Using the linear operator to check for time invariance of a differential equation?

I have a differential equation $$\frac{d^2y(t)}{dt^2}+y(t) = \frac{dx(t)}{dt} + x^2(t)$$ and I need to see if this system with input $x(t)$ and output $y(t)$ is time invariant and linear. I tried to break up the equation by substituting a linear operator D as the derivative.

So I get: $$y(t) = \frac{Dx(t)+x^2(t)}{D^2 + 1}$$

But the problem is, this equation is meaningless since you are dividing by the derivative operator. However, mathematically, it works out, so can I get $y(t)$ in this form and test for linearity or time invariance using this method?

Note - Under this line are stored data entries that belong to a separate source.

Si 0 0 7.57
Si 3.845 0 7.57
Si 7.69 0 7.57
Si -1.922 3.33 7.57
Si 1.922 3.33 7.57
Si 5.767 3.33 7.57
Si -3.845 6.659 7.57
Si 0 6.659 7.57
Si 3.845 6.659 7.57
Si 1.922 1.11 9.139
Si 5.767 1.11 9.139
Si 9.612 1.11 9.139
Si 0 4.44 9.139
Si 3.845 4.44 9.139
Si 7.69 4.44 9.139
Si -1.922 7.769 9.139
Si 1.922 7.769 9.139
Si 5.767 7.769 9.139
Ni 0 0 9.924
Ni 3.845 0 9.924
Ni 7.69 0 9.924
Ni -1.922 3.33 9.924
Ni 1.922 3.33 9.924
Ni 5.767 3.33 9.924
Ni -3.845 6.659 9.924
Ni 0 6.659 9.924
Ni 3.845 6.659 9.924
Si 0 2.22 10.709
Si 3.845 2.22 10.709
Si 7.69 2.22 10.709
Si -1.922 5.55 10.709
Si 1.922 5.55 10.709
Si 5.767 5.55 10.709
Si -3.845 8.879 10.709
Si 0 8.879 10.709
Si 3.845 8.879 10.709
Si -1.926 9.969 12.25
Si 7.721 0.013 12.278
Si -1.893 3.299 12.286
Si 1.918 3.286 12.274
Si 5.776 3.312 12.278
Si -3.8 6.635 12.277
Si 0.017 6.639 12.27
Si 3.87 6.638 12.274
Si -5.754 9.975 12.267
Ni 1.929 5.507 13.031
Ni 0.013 8.906 13.012
Ni 0.014 2.175 13.106
Ni 3.837 2.162 13.066
Ni 7.698 2.223 13.098
Ni -1.867 5.503 13.109
Ni 5.809 5.547 13.071
Ni -3.848 8.867 13.076
Ni 3.876 8.871 13.076
Si 1.934 7.738 13.669
Si 3.857 4.404 13.779
Si -1.902 7.755 13.75
Si 5.777 1.127 13.888
Si 9.627 1.098 13.92
Si 0.051 4.362 13.934
Si 7.736 4.438 13.922
Si 5.776 7.76 13.9
Si 1.905 1.079 13.951
Si 0.065 8.953 15.322
Si 3.763 2.17 15.412
Si 1.934 5.413 15.407
Si 5.806 5.542 15.395
Si -3.867 8.823 15.397
Si 0.018 2.127 15.517
Si 7.745 2.251 15.466
Si -1.801 5.479 15.482
Si 3.85 8.834 15.451
Ni 1.914 7.703 15.892
Ni -1.832 7.793 16.038
Ni 3.92 4.384 16.063
Ni 5.843 1.143 16.314
Ni 9.568 1.1 16.282
Ni 0.118 4.283 16.325
Ni 5.744 7.694 16.348
Ni 1.85 0.949 16.419
Ni 7.778 4.492 16.374
Si 0.049 6.717 16.742
Si 5.811 3.404 16.784
Si 3.691 6.527 16.844
Si -1.82 9.969 16.822
Si -3.75 6.732 16.863
Si 1.87 9.807 16.917
Si 5.632 9.867 17.081
Si -1.913 3.323 17.241
Si 1.563 2.952 17.66
Si 3.8 3.433 18.276
Si -2.437 8.092 18.321
Si 0.286 5.303 18.492
Si 2.147 0.105 18.624
Si 9.552 0.976 18.632
Si 5.367 1.619 18.61
Si 7.158 4.859 18.674
Si 5.942 6.97 18.685
H 1.621 5.523 19.14
Si 3.648 7.052 19.148
Si 2.441 9.066 19.074
H -3.132 5.443 19.312
H 3.934 4.359 19.45
H -1.576 7.605 19.447
H 5.102 0.393 19.453
Si -1.24 3.888 19.499
H 2.966 0.933 19.578
Si 0.037 0.323 19.689
H 6.798 7.692 19.695
Si 0.629 2.556 19.847
Si 6.656 2.98 20.041
H 1.521 9.276 20.242
H 3.196 6.228 20.319
H 7.879 2.341 20.638
H -1.996 4.22 20.747
H 1.609 3.006 20.9
H 5.461 9.438 20.859
H 5.779 3.385 21.195

A slab (H14Ni36Si86), relaxed in rev-vdW-DF2 with the first 54 atoms held:
136
Lattice="11.5344 0 0 -5.7672 9.9891 0 0 0 27.5" pbc="T T F"
Si 0 2.22 6
Si 3.845 2.22 6
Si 7.69 2.22 6
Si -1.922 5.55 6
Si 1.922 5.55 6
Si 5.767 5.55 6
Si -3.845 8.879 6
Si 0 8.879 6
Si 3.845 8.879 6
Ni 1.922 1.11 6.785
Ni 5.767 1.11 6.785
Ni 9.612 1.11 6.785
Ni 0 4.44 6.785
Ni 3.845 4.44 6.785
Ni 7.69 4.44 6.785
Ni -1.922 7.769 6.785
Ni 1.922 7.769 6.785
Ni 5.767 7.769 6.785
Si 0 0 7.57
Si 3.845 0 7.57
Si 7.69 0 7.57
Si -1.922 3.33 7.57
Si 1.922 3.33 7.57
Si 5.767 3.33 7.57
Si -3.845 6.659 7.57
Si 0 6.659 7.57
Si 3.845 6.659 7.57
Si 1.922 1.11 9.139
Si 5.767 1.11 9.139
Si 9.612 1.11 9.139
Si 0 4.44 9.139
Si 3.845 4.44 9.139
Si 7.69 4.44 9.139
Si -1.922 7.769 9.139
Si 1.922 7.769 9.139
Si 5.767 7.769 9.139
Ni 0 0 9.924
Ni 3.845 0 9.924
Ni 7.69 0 9.924
Ni -1.922 3.33 9.924
Ni 1.922 3.33 9.924
Ni 5.767 3.33 9.924
Ni -3.845 6.659 9.924
Ni 0 6.659 9.924
Ni 3.845 6.659 9.924
Si 0 2.22 10.709
Si 3.845 2.22 10.709
Si 7.69 2.22 10.709
Si -1.922 5.55 10.709
Si 1.922 5.55 10.709
Si 5.767 5.55 10.709
Si -3.845 8.879 10.709
Si 0 8.879 10.709
Si 3.845 8.879 10.709
Si -1.894 3.305 12.276
Si 1.916 3.293 12.284
Si 5.785 3.316 12.281
Si -3.798 6.643 12.263
Si 0.031 6.63 12.273
Si 3.863 6.649 12.28
Si -1.903 9.95 12.252
Si 1.958 9.98 12.284
Si 5.763 9.951 12.271
Ni 3.841 2.153 13.033
Ni 0.037 8.865 13.021
Ni -0.006 2.158 13.066
Ni 7.714 2.229 13.101
Ni -1.886 5.514 13.088
Ni 1.939 5.527 13.06
Ni 5.826 5.561 13.057
Ni -3.833 8.863 13.052
Ni 3.847 8.85 13.152
Si 3.873 4.406 13.728
Si 5.785 1.097 13.829
Si -1.891 7.745 13.779
Si 1.897 1.082 13.904
Si 0.035 4.376 13.862
Si 7.738 4.454 13.903
Si 1.926 7.701 13.898
Si 5.791 7.767 13.9
Si 9.63 1.083 13.951
Si 0.051 8.831 15.332
Si 3.788 2.161 15.354
Si 7.774 2.295 15.447
Si 5.863 5.577 15.385
Si -3.847 8.836 15.364
Si -0.025 2.115 15.472
Si 1.95 5.393 15.471
Si -1.813 5.501 15.474
Si 3.851 8.818 15.516
Ni 4.014 4.363 15.976
Ni -1.822 7.779 16.075
Ni 5.853 1.104 16.189
Ni 0.049 4.302 16.157
Ni 1.846 1.024 16.3
Ni 7.772 4.503 16.349
Ni 1.86 7.679 16.279
Ni 5.77 7.751 16.316
Ni 9.585 1.1 16.384
Si 3.938 0.01 16.734
Si 1.901 9.909 16.725
Si 5.866 3.35 16.779
Si 3.803 6.444 16.836
Si -3.722 6.744 16.871
Si -1.869 3.347 17.142
Si 0.01 6.477 17.061
Si 5.795 9.861 17.237
Si 1.29 2.998 17.605
Si 3.572 3.272 17.948
Si -2.148 7.958 18.447
Si -3.48 9.985 18.41
Si 5.159 1.582 18.454
Si 6.968 5.002 18.616
Si 5.92 7.134 18.619
Si 8.863 0.762 18.666
Si 2.078 8.503 18.656
H -0.972 8.772 18.99
Si 3.667 6.867 19.135
H 7.84 1.694 19.279
H 4.209 4.14 19.29
Si -0.9 6.116 19.266
H 5.28 0.418 19.409
Si 10.988 0.388 19.52
Si -1.514 3.872 19.458
H 8.126 5.334 19.521
H 2.509 0.889 19.599
H 6.733 7.922 19.612
H 0.906 8.589 19.574
Si 0.34 2.529 19.708
Si 5.654 3.465 19.809
H 3.092 5.857 20.091
H -0.032 6.546 20.417
H 8.992 3.567 20.511
H 5.312 9.453 20.7
H 1.273 2.75 20.863
H 5.283 3.614 21.276

Relaxed structures: Pm-3n V3Sn(100) on Fm-3m Au(111)

3 cells of V3Sn(100) on 10 of Au(111), with [010] along [1-21]; the film is strained by +2.2% and −1.7% in the plane and +0.0% along its normal. The learned potential PET-MAD placed the film on the substrate, for up to three pairs of terminations. DFT then relaxed up to 6 Å on each side of the interface, with the rest of the substrate held and the rest of the film rigid, and the same atoms of each slab alone.

The interface (50 Au, 15 Sn and 45 V atoms), relaxed in r2SCAN+rVV10:
110
Lattice="0 5.0357 0 -14.5368 0 0 0 0 35.84" pbc="T T F"
Au -14.535 1.676 6.631
Au -11.628 1.676 6.631
Au -8.721 1.676 6.631
Au -5.813 1.676 6.631
Au -2.906 1.676 6.631
Au -13.082 4.194 6.631
Au -10.174 4.194 6.631
Au -7.267 4.194 6.631
Au -4.36 4.194 6.631
Au -1.452 4.194 6.631
Au -13.083 2.514 9.059
Au -10.176 2.514 9.059
Au -7.268 2.514 9.059
Au -4.361 2.514 9.059
Au -1.454 2.514 9.059
Au -11.629 5.032 9.059
Au -8.722 5.032 9.059
Au -5.814 5.032 9.059
Au -2.907 5.032 9.059
Au 0 5.032 9.059
Au -13.083 0.839 11.43
Au -10.176 0.839 11.43
Au -7.268 0.839 11.43
Au -4.361 0.839 11.43
Au -1.454 0.839 11.43
Au -11.629 3.357 11.43
Au -8.722 3.357 11.43
Au -5.815 3.357 11.43
Au -2.907 3.357 11.43
Au 0 3.357 11.43
Au -11.625 1.899 13.735
Au -4.361 4.133 13.674
Au -13.263 4.139 13.764
Au -9.993 4.144 13.764
Au -7.222 4.175 13.787
Au -1.498 4.175 13.784
Au -8.708 1.594 13.893
Au -0.008 1.591 13.89
Au -5.803 1.663 13.986
Au -2.919 1.663 13.978
Au -11.63 0.09 15.622
Au -5.718 4.617 16.088
Au -2.996 4.625 16.085
Au -7.566 2.719 16.246
Au -1.167 2.709 16.236
Au -4.359 2.056 16.639
Au -14.264 0.407 16.659
Au -9.003 0.409 16.665
Au -13.041 2.963 16.877
Au -10.232 2.962 16.874
V -6.675 0.928 18.024
V -2.046 0.926 18.029
V -11.644 0.505 18.082
V -4.361 4.767 18.64
V -14.199 1.817 19.144
V -9.064 1.818 19.143
Sn -6.735 3.391 19.138
Sn -1.989 3.389 19.14
V -13.98 4.469 19.227
V -9.282 4.469 19.226
V -4.362 1.971 19.288
Sn -11.631 2.995 19.29
V -11.63 0.5 20.324
V -6.831 0.839 20.279
V -1.894 0.838 20.282
Sn -4.363 0.556 21.57
V -7.979 3.185 21.61
V -0.747 3.185 21.613
Sn -14.055 0.685 21.652
Sn -9.206 0.685 21.651
V -5.561 3.091 21.67
V -3.166 3.091 21.669
V -12.886 3.21 21.668
V -10.377 3.21 21.669
V -11.63 0.649 22.919
V -6.756 0.694 22.894
V -1.968 0.694 22.895
V -14.059 1.914 24.088
V -9.213 1.914 24.088
V -4.368 1.914 24.088
Sn -11.634 3.189 24.089
Sn -6.788 3.189 24.089
Sn -1.943 3.189 24.089
V -14.058 4.464 24.087
V -9.213 4.464 24.087
V -4.367 4.464 24.087
V -11.623 0.673 25.276
V -6.777 0.673 25.276
V -1.931 0.673 25.276
Sn -14.044 0.668 26.451
Sn -9.199 0.668 26.451
Sn -4.353 0.668 26.451
V -12.856 3.188 26.617
V -10.393 3.187 26.608
V -8.011 3.188 26.617
V -5.548 3.187 26.608
V -3.165 3.188 26.617
V -0.702 3.187 26.608
V -11.622 0.672 27.876
V -6.776 0.672 27.876
V -1.931 0.672 27.876
V -14.044 1.885 28.787
V -9.199 1.885 28.787
V -4.353 1.885 28.787
V -14.041 4.494 28.79
V -9.196 4.494 28.79
V -4.35 4.494 28.79
Sn -11.618 3.19 29.212
Sn -6.773 3.19 29.212
Sn -1.927 3.19 29.212

The strained slab of Pm-3n V3Sn(100) alone (15 Sn and 45 V atoms), relaxed in r2SCAN+rVV10:
60
Lattice="0 5.0357 0 -14.5368 0 0 0 0 25.6" pbc="T T F"
V -5.893 0.683 7.164
V -2.878 0.683 7.162
V -11.514 0.678 7.284
Sn -6.852 3.201 8.008
Sn -1.917 3.2 8.009
Sn -11.665 3.196 8.141
V -14.052 1.853 8.444
V -9.258 1.857 8.432
V -14.049 4.546 8.442
V -9.261 4.542 8.431
V -4.381 1.95 8.507
V -4.381 4.45 8.507
V -11.647 0.68 9.436
V -6.849 0.683 9.357
V -1.902 0.682 9.365
V -12.895 3.199 10.716
V -10.401 3.199 10.697
V -8.016 3.199 10.705
V -5.601 3.199 10.681
V -3.157 3.199 10.692
V -0.728 3.199 10.685
Sn -14.069 0.681 10.842
Sn -9.223 0.681 10.835
Sn -4.378 0.681 10.845
V -6.796 0.68 12.026
V -1.966 0.68 12.027
V -11.642 0.68 12.088
V -14.065 1.923 13.219
V -9.219 1.923 13.219
V -4.374 1.923 13.219
Sn -11.64 3.198 13.22
Sn -6.794 3.198 13.22
Sn -1.948 3.198 13.22
V -14.064 4.473 13.218
V -9.218 4.473 13.218
V -4.373 4.473 13.218
V -11.628 0.682 14.408
V -6.783 0.682 14.408
V -1.937 0.682 14.408
Sn -14.05 0.677 15.582
Sn -9.205 0.677 15.582
Sn -4.359 0.677 15.582
V -12.862 3.197 15.748
V -10.399 3.196 15.739
V -8.016 3.197 15.748
V -5.554 3.196 15.739
V -3.171 3.197 15.748
V -0.708 3.196 15.739
V -11.627 0.681 17.007
V -6.782 0.681 17.007
V -1.936 0.681 17.007
V -14.05 1.895 17.918
V -9.204 1.895 17.918
V -4.359 1.895 17.918
V -14.047 4.503 17.921
V -9.202 4.503 17.921
V -4.356 4.503 17.921
Sn -11.624 3.199 18.343
Sn -6.778 3.199 18.343
Sn -1.933 3.199 18.343

The interface (50 Au, 15 Sn and 45 V atoms), relaxed in r2SCAN+rVV10:
110
Lattice="0 5.0357 0 -14.5368 0 0 0 0 35.84" pbc="T T F"
Au -14.535 1.676 6.625
Au -11.628 1.676 6.625
Au -8.721 1.676 6.625
Au -5.813 1.676 6.625
Au -2.906 1.676 6.625
Au -13.082 4.194 6.625
Au -10.174 4.194 6.625
Au -7.267 4.194 6.625
Au -4.36 4.194 6.625
Au -1.452 4.194 6.625
Au -13.083 2.514 9.053
Au -10.176 2.514 9.053
Au -7.268 2.514 9.053
Au -4.361 2.514 9.053
Au -1.454 2.514 9.053
Au -11.629 5.032 9.053
Au -8.722 5.032 9.053
Au -5.814 5.032 9.053
Au -2.907 5.032 9.053
Au 0 5.032 9.053
Au -13.083 0.839 11.424
Au -10.176 0.839 11.424
Au -7.268 0.839 11.424
Au -4.361 0.839 11.424
Au -1.454 0.839 11.424
Au -11.629 3.357 11.424
Au -8.722 3.357 11.424
Au -5.815 3.357 11.424
Au -2.907 3.357 11.424
Au 0 3.357 11.424
Au -2.908 1.647 13.743
Au -14.501 1.707 13.744
Au -5.849 1.708 13.748
Au -11.639 1.679 13.783
Au -8.71 1.678 13.789
Au -13.068 4.175 13.826
Au -7.283 4.177 13.831
Au -4.353 4.2 13.782
Au -1.464 4.2 13.779
Au -10.173 4.203 13.861
Au -5.76 0.141 16.09
Au -0.052 0.136 16.082
Au -10.181 2.392 16.122
Au -4.295 2.482 16.069
Au -1.506 2.479 16.061
Au -11.767 0.057 16.246
Au -8.586 0.046 16.266
Au -13.033 2.638 16.426
Au -7.329 2.623 16.411
Au -2.908 4.939 16.373
Sn -5.365 3.627 18.344
Sn -0.5 3.65 18.345
Sn -10.199 4.016 18.346
V -13.828 1.119 18.497
V -6.575 1.1 18.498
V -4.171 1.133 18.463
V -1.694 1.157 18.465
V -11.398 1.487 18.513
V -9.002 1.49 18.513
V -2.933 3.726 19.559
V -12.617 3.775 19.561
V -7.783 3.765 19.56
V -10.201 2.558 20.744
V -5.349 2.485 20.826
V -0.521 2.492 20.819
V -5.362 4.962 20.766
V -0.504 4.967 20.771
V -10.205 0.029 20.868
Sn -7.777 1.249 20.885
Sn -2.934 1.202 20.858
Sn -12.628 1.258 20.884
V -2.934 3.724 21.998
V -12.625 3.773 22.014
V -7.779 3.766 22.016
V -13.857 1.236 23.281
V -11.392 1.232 23.28
V -9.011 1.236 23.281
V -6.547 1.232 23.28
V -4.166 1.236 23.281
V -1.701 1.232 23.28
Sn -10.202 3.751 23.279
Sn -5.356 3.751 23.279
Sn -0.511 3.751 23.279
V -12.624 3.753 24.528
V -7.779 3.753 24.528
V -2.933 3.753 24.528
Sn -12.629 1.234 25.692
Sn -7.784 1.234 25.692
Sn -2.938 1.234 25.692
V -10.207 2.517 25.721
V -5.362 2.517 25.721
V -0.516 2.517 25.721
V -10.208 4.987 25.723
V -5.363 4.987 25.723
V -0.517 4.987 25.723
V -12.629 3.754 27.034
V -7.783 3.754 27.034
V -2.938 3.754 27.034
V -13.659 1.234 28.19
V -11.592 1.234 28.185
V -8.814 1.234 28.19
V -6.746 1.234 28.185
V -3.968 1.234 28.19
V -1.901 1.234 28.185
Sn -10.206 3.75 28.293
Sn -5.36 3.75 28.293
Sn -0.515 3.75 28.293
V -12.629 3.749 29.24
V -7.784 3.749 29.24
V -2.938 3.749 29.24

The strained slab of Pm-3n V3Sn(100) alone (15 Sn and 45 V atoms), relaxed in r2SCAN+rVV10:
60
Lattice="0 5.0357 0 -14.5368 0 0 0 0 25.6" pbc="T T F"
Sn -10.202 3.76 7.219
Sn -5.356 3.76 7.219
Sn -0.511 3.76 7.219
V -14.059 1.246 7.735
V -11.189 1.238 7.735
V -9.214 1.246 7.735
V -6.343 1.238 7.735
V -4.368 1.246 7.735
V -1.497 1.238 7.735
V -12.624 3.762 8.679
V -7.779 3.762 8.679
V -2.933 3.762 8.679
V -10.202 2.564 9.881
V -5.356 2.564 9.881
V -0.511 2.564 9.881
V -10.202 4.958 9.88
V -5.356 4.958 9.88
V -0.511 4.958 9.88
Sn -12.625 1.244 10.01
Sn -7.779 1.244 10.01
Sn -2.934 1.244 10.01
V -12.624 3.761 11.116
V -7.779 3.761 11.116
V -2.933 3.761 11.116
V -13.856 1.247 12.407
V -11.392 1.243 12.406
V -9.011 1.247 12.407
V -6.546 1.243 12.406
V -4.165 1.247 12.407
V -1.701 1.243 12.406
Sn -10.201 3.762 12.405
Sn -5.356 3.762 12.405
Sn -0.51 3.762 12.405
V -12.624 3.764 13.653
V -7.778 3.764 13.653
V -2.933 3.764 13.653
Sn -12.629 1.245 14.818
Sn -7.783 1.245 14.818
Sn -2.938 1.245 14.818
V -10.207 2.528 14.846
V -5.361 2.528 14.846
V -0.516 2.528 14.846
V -10.208 4.998 14.848
V -5.362 4.998 14.848
V -0.517 4.998 14.848
V -12.628 3.765 16.159
V -7.783 3.765 16.159
V -2.937 3.765 16.159
V -13.659 1.245 17.316
V -11.591 1.245 17.31
V -8.813 1.245 17.316
V -6.746 1.245 17.31
V -3.968 1.245 17.316
V -1.9 1.245 17.31
Sn -10.205 3.761 17.418
Sn -5.36 3.761 17.418
Sn -0.514 3.761 17.418
V -12.629 3.76 18.365
V -7.783 3.76 18.365
V -2.938 3.76 18.365

Si -3.073 10.65 0.027
C 3.046 0.028 1.846
C 6.172 0.028 1.846
C 9.222 0.004 1.881
C 12.291 0.002 1.882
C 15.36 0.004 1.881
C 1.528 2.67 1.876
C 4.609 2.668 1.882
C 7.69 2.67 1.876
C 10.756 2.661 1.882
C 13.826 2.661 1.882
C -0.002 5.32 1.879
C 3.071 5.325 1.884
C 6.147 5.325 1.884
C 9.22 5.32 1.879
C 12.291 5.319 1.881
C -1.535 7.963 1.859
C 1.535 7.985 1.887
C 4.609 7.985 1.885
C 7.683 7.985 1.887
C 10.753 7.963 1.859
C 3.077 10.648 1.88
C 6.141 10.648 1.88
C 0.02 10.654 1.86
C 9.198 10.654 1.861
C -3.073 10.658 1.972
Si -3.073 12.511 2.419
Si -0.004 1.777 2.51
Si 3.062 1.796 2.5
Si 6.156 1.796 2.5
Si 9.222 1.777 2.51
Si 12.291 1.774 2.512
Si -1.537 4.434 2.513
Si 1.532 4.44 2.511
Si 4.609 4.444 2.512
Si 7.685 4.44 2.511
Si 10.755 4.434 2.513
Si -3.073 7.094 2.508
Si 0.002 7.088 2.517
Si 3.073 7.099 2.515
Si 6.145 7.099 2.515
Si 9.216 7.088 2.517
Si -4.678 9.717 2.5
Si -1.468 9.717 2.5
Si 1.548 9.76 2.515
Si 4.609 9.76 2.513
Si 7.67 9.76 2.515
Si -6.151 12.419 2.498
Si 0.005 12.42 2.498
Si 3.075 12.419 2.511
Si 6.143 12.419 2.511
C -4.86 9.599 4.314
C -1.286 9.598 4.314
C -3.073 12.905 4.253
C -0.003 1.772 4.405
C 3.049 1.834 4.396
C 6.169 1.834 4.396
C 9.221 1.772 4.405
C 12.291 1.772 4.405
C -1.536 4.427 4.405
C 1.539 4.435 4.403
C 4.609 4.447 4.404
C 7.679 4.435 4.403
C 10.754 4.427 4.405
C 0.027 7.045 4.408
C 9.191 7.045 4.408
C -3.073 7.091 4.401
C 3.077 7.095 4.405
C 6.141 7.095 4.405
C 1.591 9.757 4.407
C 4.609 9.756 4.404
C 7.627 9.757 4.407
C -6.139 12.411 4.398
C -0.007 12.411 4.398
C 3.076 12.418 4.405
C 6.142 12.419 4.405
Y -3.072 10.76 4.875
Si 12.291 0.002 5.028
Si 3.003 0.09 5.046
Si 6.215 0.09 5.046
Si 1.513 2.684 5.033
Si 4.609 2.685 5.027
Si 7.705 2.684 5.033
Si 10.759 2.658 5.028
Si 13.823 2.658 5.028
Si 0.006 5.302 5.032
Si 3.071 5.326 5.027
Si 6.147 5.326 5.027
Si 9.212 5.302 5.032
Si 12.291 5.318 5.027
Si -1.5 7.939 5.023
Si 10.718 7.939 5.023
Si 1.542 7.977 5.025
Si 4.609 7.984 5.027
Si 7.676 7.977 5.025
Si 0.054 10.613 5.025
Si 3.094 10.644 5.032
Si 6.124 10.644 5.032
Si 9.164 10.613 5.025
Si 1.543 13.303 5.028
Si 7.675 13.303 5.028
C 3.071 -0.001 6.918
C 6.147 -0.001 6.918
C 1.533 2.661 6.917
C 4.609 2.662 6.912
C 7.685 2.661 6.917
C 10.755 2.658 6.915
C 13.827 2.658 6.915
C 0 5.315 6.918
C 3.072 5.321 6.913
C 6.146 5.321 6.913
C 9.218 5.315 6.918
C 12.291 5.319 6.915
C -1.536 7.976 6.916
C 1.537 7.982 6.914
C 4.609 7.983 6.914
C 7.681 7.982 6.914
C 10.753 7.976 6.916
C 0.002 10.642 6.916
C 3.077 10.645 6.918
C 6.141 10.645 6.918
C 9.216 10.642 6.916
C 1.536 13.303 6.914
C 4.609 13.304 6.915
C 7.682 13.303 6.914
C -3.073 10.641 7.129
Si 4.609 0.889 7.548
Si 10.756 0.885 7.544
Si 13.826 0.885 7.544
Si -0.004 3.547 7.549
Si 3.071 3.55 7.544
Si 6.147 3.55 7.544
Si 9.221 3.547 7.549
Si 12.291 3.547 7.544
Si -1.536 6.207 7.546
Si 1.534 6.208 7.543
Si 4.609 6.209 7.542
Si 7.683 6.208 7.543
Si 10.754 6.207 7.546
Si -0.003 8.866 7.545
Si 3.072 8.869 7.543
Si 6.146 8.869 7.543
Si 9.221 8.866 7.545
Si 1.537 11.527 7.546
Si 4.609 11.531 7.549
Si 7.681 11.527 7.546
Si 1.53 0.888 7.552
Si 7.688 0.888 7.552
Si -3.073 8.867 7.573
Si -4.611 11.521 7.585
Si -1.535 11.521 7.585
C 1.534 0.889 9.44
C 4.609 0.884 9.439
C 7.684 0.889 9.44
C 10.755 0.886 9.435
C 13.827 0.886 9.435
C -0.001 3.546 9.439
C 3.073 3.547 9.435
C 6.145 3.547 9.435
C 9.219 3.546 9.439
C 12.291 3.546 9.436
C -1.535 6.204 9.438
C 1.536 6.208 9.435
C 4.609 6.208 9.434
C 7.682 6.208 9.435
C 10.753 6.204 9.438
C -0.002 8.87 9.44
C 3.072 8.869 9.435
C 6.146 8.869 9.435
C 9.22 8.87 9.44
C 1.54 11.531 9.438
C 4.609 11.531 9.439
C 7.678 11.531 9.438
C -3.073 8.845 9.467
C -4.631 11.543 9.471
C -1.515 11.543 9.471
Si -3.073 10.641 10.046
Si 3.068 0.003 10.071
Si 6.15 0.003 10.071
Si 12.291 -0.001 10.057
Si 1.535 2.662 10.059
Si 4.609 2.66 10.058
Si 7.682 2.662 10.059
Si 10.755 2.66 10.057
Si 13.826 2.66 10.057
Si -3.073 5.321 10.057
Si 0 5.321 10.058
Si 3.072 5.323 10.055
Si 6.145 5.323 10.055
Si 9.218 5.321 10.058
Si -1.536 7.976 10.068
Si 1.535 7.983 10.057
Si 4.609 7.983 10.055
Si 7.683 7.983 10.057
Si 10.754 7.976 10.068
Si 0.007 10.644 10.07
Si 3.074 10.643 10.058
Si 6.144 10.643 10.058
Si 9.211 10.644 10.07

Relaxed structures: SbNbSe4

In SbNbSe4, every Sb atom was replaced by P, As or Bi. Each began in the structure of SbNbSe4, and the atoms and the lattice relaxed within its symmetry.

AsNbSe4 (Cmmm), held on the lattice of SbNbSe4, relaxed in PBE (VASP):
{"group": "Cmmm", "cell": {"a": 9.223, "b": 9.348, "c": 3.822}, "sites": [["As", "2c", 0, 0.5, 0.5], ["Nb", "2a", 0, 0, 0], ["Se", "4g", 0.2091, 0.5, 0], ["Se", "4j", 0, 0.1896, 0.5]]}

• I think you should play with some inputs and ouputs and shift them etc to see if you can also show the shift in the new output through the differential equation... Put some material on your work so that you may get better help. – Fat32 Feb 8 '17 at 0:00
• @Fat32 Perhaps there's a quick proof you know of? – Goldname Feb 8 '17 at 0:23

Let $y(t)=\mathcal{H}(x(t))$ describe the system by relating its input $x(t)$ to the output $y(t)$. Then, to check linearity simply check with $x(t)=1$ (i.e. a constant). You will see, that
$$\mathcal{H}(x(t)=1)+\mathcal{H}(x(t)=1)\neq \mathcal{H}(x(t)=1+1)$$
which is one requirement for the linearity. So, the system is non-linear. Actually, you can immediately see this from the fact that $x(t)$ counts quadratically, which is a non-linear relation.
Regarding time-invariance, you see that the time-argument is the same for all functions and the time-value is not used in the equation itself (such as $t\cdot x(t)$ would ne not time-invariant). So, the system is time-invariant.